In this article Wax gives us two fictitious examples of people having to leave their current churches when they move away to other cities, and how their churches' distinctives made it close to impossible for them to find new churches where they could feel "comfortable."

The question Wax asks in his article and which you need to ask yourself, especially if you are a pastor is: "What do [you] celebrate as a church?" Do you celebrate your distinctiveness in this world with all its churches, the fact that you are hip and cool and you know how to speak the language of the young people and what draws them to church? Or, maybe you are conservative in your church and you almost always sing from hymn books; and old, tried and tested is better than all this new stuff in modern churches? Maybe you have a really cool band in front and you see yourselves as an arty or trendy church. Or, perhaps you dress up to go to church because we have to look our best when we go to church.

Instead of celebrating your uniqueness as a church in its distinctive expression, do you celebrate the gospel that brings light to the world? Can you really answer this with honesty, or do you have all kinds of answers why your church is the way it is? As Wax asks again: "Do we ever lift up our church’s expression as 'what church should be' in a way that unites our congregation around a style rather than the gospel?"

Are your expressions of "freedom" more important to you than the gospel? How important is it to you to have the freedom of having your glass of wine in front of everyone, or to speak of having that beer, or having the "freedom" to smoke that stogie? Theologically I do not have a problem with any of these. However, in the culture that you live in, what does 1 Thes 5:22 mean to you? How does alcohol affect your society, for instance? Freedoms are only freedoms as long as those liberties do not negatively affect others.

In the end, what do you truly believe attracts people to the gospel? Is it the hip programs, or the music, or the way we are so cool at youth, or the open mindedness, or the mystic liturgy, the stain glass windows, or the ornateness of the art on the walls, or the beautiful old-style oak pulpit?

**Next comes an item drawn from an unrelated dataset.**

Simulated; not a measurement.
{"formula": "C19H13Cl2NO2S", "space_group": "P-1", "property": "Bader charges", "method": {"name": "r²SCAN+rVV10, with Bader's analysis of the density", "program": "our DFT code", "known_error": "In our tests on over 100 crystals, our DFT code's and VASP's mean charges of an element differed by 0.01 e in the median, and by about 0.3 e at most, in perchlorates, where our DFT code's match a calculation with all the electrons."}, "notes": ["Sites are numbered by element in the order of the structure's list, and are given only where an element's atoms differ by 0.05 e or more.", "A Bader charge is not an oxidation state: in a salt it's usually smaller, and in an alloy it also counts how the atoms share the space.", "Our own script averages the atoms' charges, and gives any maximum of the density on a bond between two like atoms of a non-metal or metalloid to those atoms.", "The remaining notes are on the crystal's structure and ground state.", "In a crystal of molecules, the gap in r²SCAN+rVV10 was typically 35 to 45% narrower than by G₀W₀ in our tests."], "values": {"mean_charges_e": {"C": 0.16, "H": 0.07, "O": -1.2, "N": -1.3, "S": 0.12, "Cl": -0.21}, "charges_of_unlike_sites_e": {"C1": -0.2, "C2": -0.02, "C3": -0.02, "C4": -0.02, "C5": -0.02, "C6": -0.03, "C7": -0.03, "C8": -0.05, "C9": 0.31, "C10": -0.03, "C11": -0.04, "C12": -0.12, "C13": 0.06, "C14": -0.03, "C15": -0.04, "C16": 1.54, "C17": 0.14, "C18": 1.54, "C19": 0.13, "H1": 0.06, "H2": 0.1, "H3": 0.06, "H4": 0.07, "H5": 0.05, "H6": 0.08, "H7": 0.08, "H8": 0.08, "H9": 0.06, "H10": 0.06, "H11": 0.12, "H12": 0.06, "H13": 0.05}, "mean_basin_volumes_Å3": {"C": 9.5, "H": 6.3, "O": 19.0, "N": 11.7, "S": 27.1, "Cl": 28.0}}, "structure": {"cell": {"a": 8.071, "b": 8.416, "c": 13.194, "alpha": 71.59, "beta": 77.32, "gamma": 85.24}, "sites": [["C", "2i", 0.0022, 0.3948, 0.3332], ["C", "2i", 0.0598, 0.4108, 0.8673], ["C", "2i", 0.0813, 0.4824, 0.1375], ["C", "2i", 0.1397, 0.4993, 0.6706], ["C", "2i", 0.1141, 0.3844, 0.2381], ["C", "2i", 0.1696, 0.4019, 0.7718], ["C", "2i", 0.189, 0.8457, 0.2101], ["C", "2i", 0.2009, 0.9618, 0.2633], ["C", "2i", 0.2159, 0.9677, 0.6765], ["C", "2i", 0.2321, 0.8899, 0.097], ["C", "2i", 0.2541, 0.1239, 0.2032], ["C", "2i", 0.2538, 0.2053, 0.382], ["C", "2i", 0.2579, 0.2569, 0.2567], ["C", "2i", 0.2905, 0.0499, 0.0369], ["C", "2i", 0.3011, 0.1661, 0.0897], ["C", "2i", 0.4102, 0.776, 0.7843], ["C", "2i", 0.4123, 0.3187, 0.3594], ["C", "2i", 0.4405, 0.7902, 0.6019], ["C", "2i", 0.4366, 0.3382, 0.2363], ["H", "2i", 0.0819, 0.3319, 0.9459], ["H", "2i", 0.1418, 0.9562, 0.7579], ["H", "2i", 0.1465, 0.7201, 0.2574], ["H", "2i", 0.1664, 0.4789, 0.0624], ["H", "2i", 0.1671, 0.9255, 0.3517], ["H", "2i", 0.2241, 0.4918, 0.5962], ["H", "2i", 0.138, 0.9391, 0.6269], ["H", "2i", 0.2238, 0.8001, 0.0552], ["H", "2i", 0.2644, 0.0948, 0.6382], ["H", "2i", 0.2792, 0.3183, 0.7756], ["H", "2i", 0.2842, 0.0742, 0.4203], ["H", "2i", 0.3297, 0.0823, 0.9489], ["H", "2i", 0.3496, 0.2897, 0.0431], ["O", "2i", 0.344, 0.8001, 0.8693], ["O", "2i", 0.4075, 0.8288, 0.512], ["N", "2i", 0.3563, 0.8483, 0.6864], ["S", "2i", 0.0538, 0.2601, 0.4545], ["Cl", "2i", 0.3843, 0.4994, 0.3995], ["Cl", "2i", 0.4724, 0.5367, 0.1396]], "relaxed_in": "r²SCAN+rVV10", "starting_structure": "a measured one from the Crystallography Open Database"}, "ground_state": {"method": "r²SCAN+rVV10", "program": "our DFT code", "energy_above_hull_meV_per_atom": 267, "magnetic_order": "none"}, "notes_on_the_results": {"notes": ["The basins leave out 5% of the cell, where the density is under 0.001 electrons per bohr³.", "The remaining notes are on the crystal's structure and ground state.", "Its volume ends 6% smaller than in the measured structure from which it began. The calculation leaves out thermal and zero-point expansion."]}, "run_times": {"this_property": ["Our DFT code, r²SCAN+rVV10 single point with Bader charges (76 atoms, 72 k-points): 1.8 min on 16 vCPUs (Intel Xeon)."]}}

Is this your version of Romans 10:13-15?
"(13)  For 'everyone who experiences our hipness will be saved.'  (14)  How then will they call on him if they have not seen our fun? And how are they to believe in him of whom they have never heard? And how are they to hear without our cool music that attracts them?  (15)  And how are they to be cool unless we give them hip ideas and cool stuff? As it is written, 'How beautiful are the feet of those who attract the lost with cool music, hip clothes and general fun-ness!'"
Is this how you see the gospel? Do you have to improve the gospel, to make it palatable to the world? In Rom 1:16, Paul informs us:
"For I am not ashamed of the gospel, for it is the power of God for salvation to everyone who believes..."
Do you believe that the gospel is the power of God for salvation, or do you have to improve on that power? Do you believe the Bible or not? To the opposite extent that you depend on your programs or distinctiveness to draw people to the gospel, you depend on the gospel to be the power of God for salvation.

Rather build a church around the gospel, than around cultural uniqueness which will change somewhere down the line!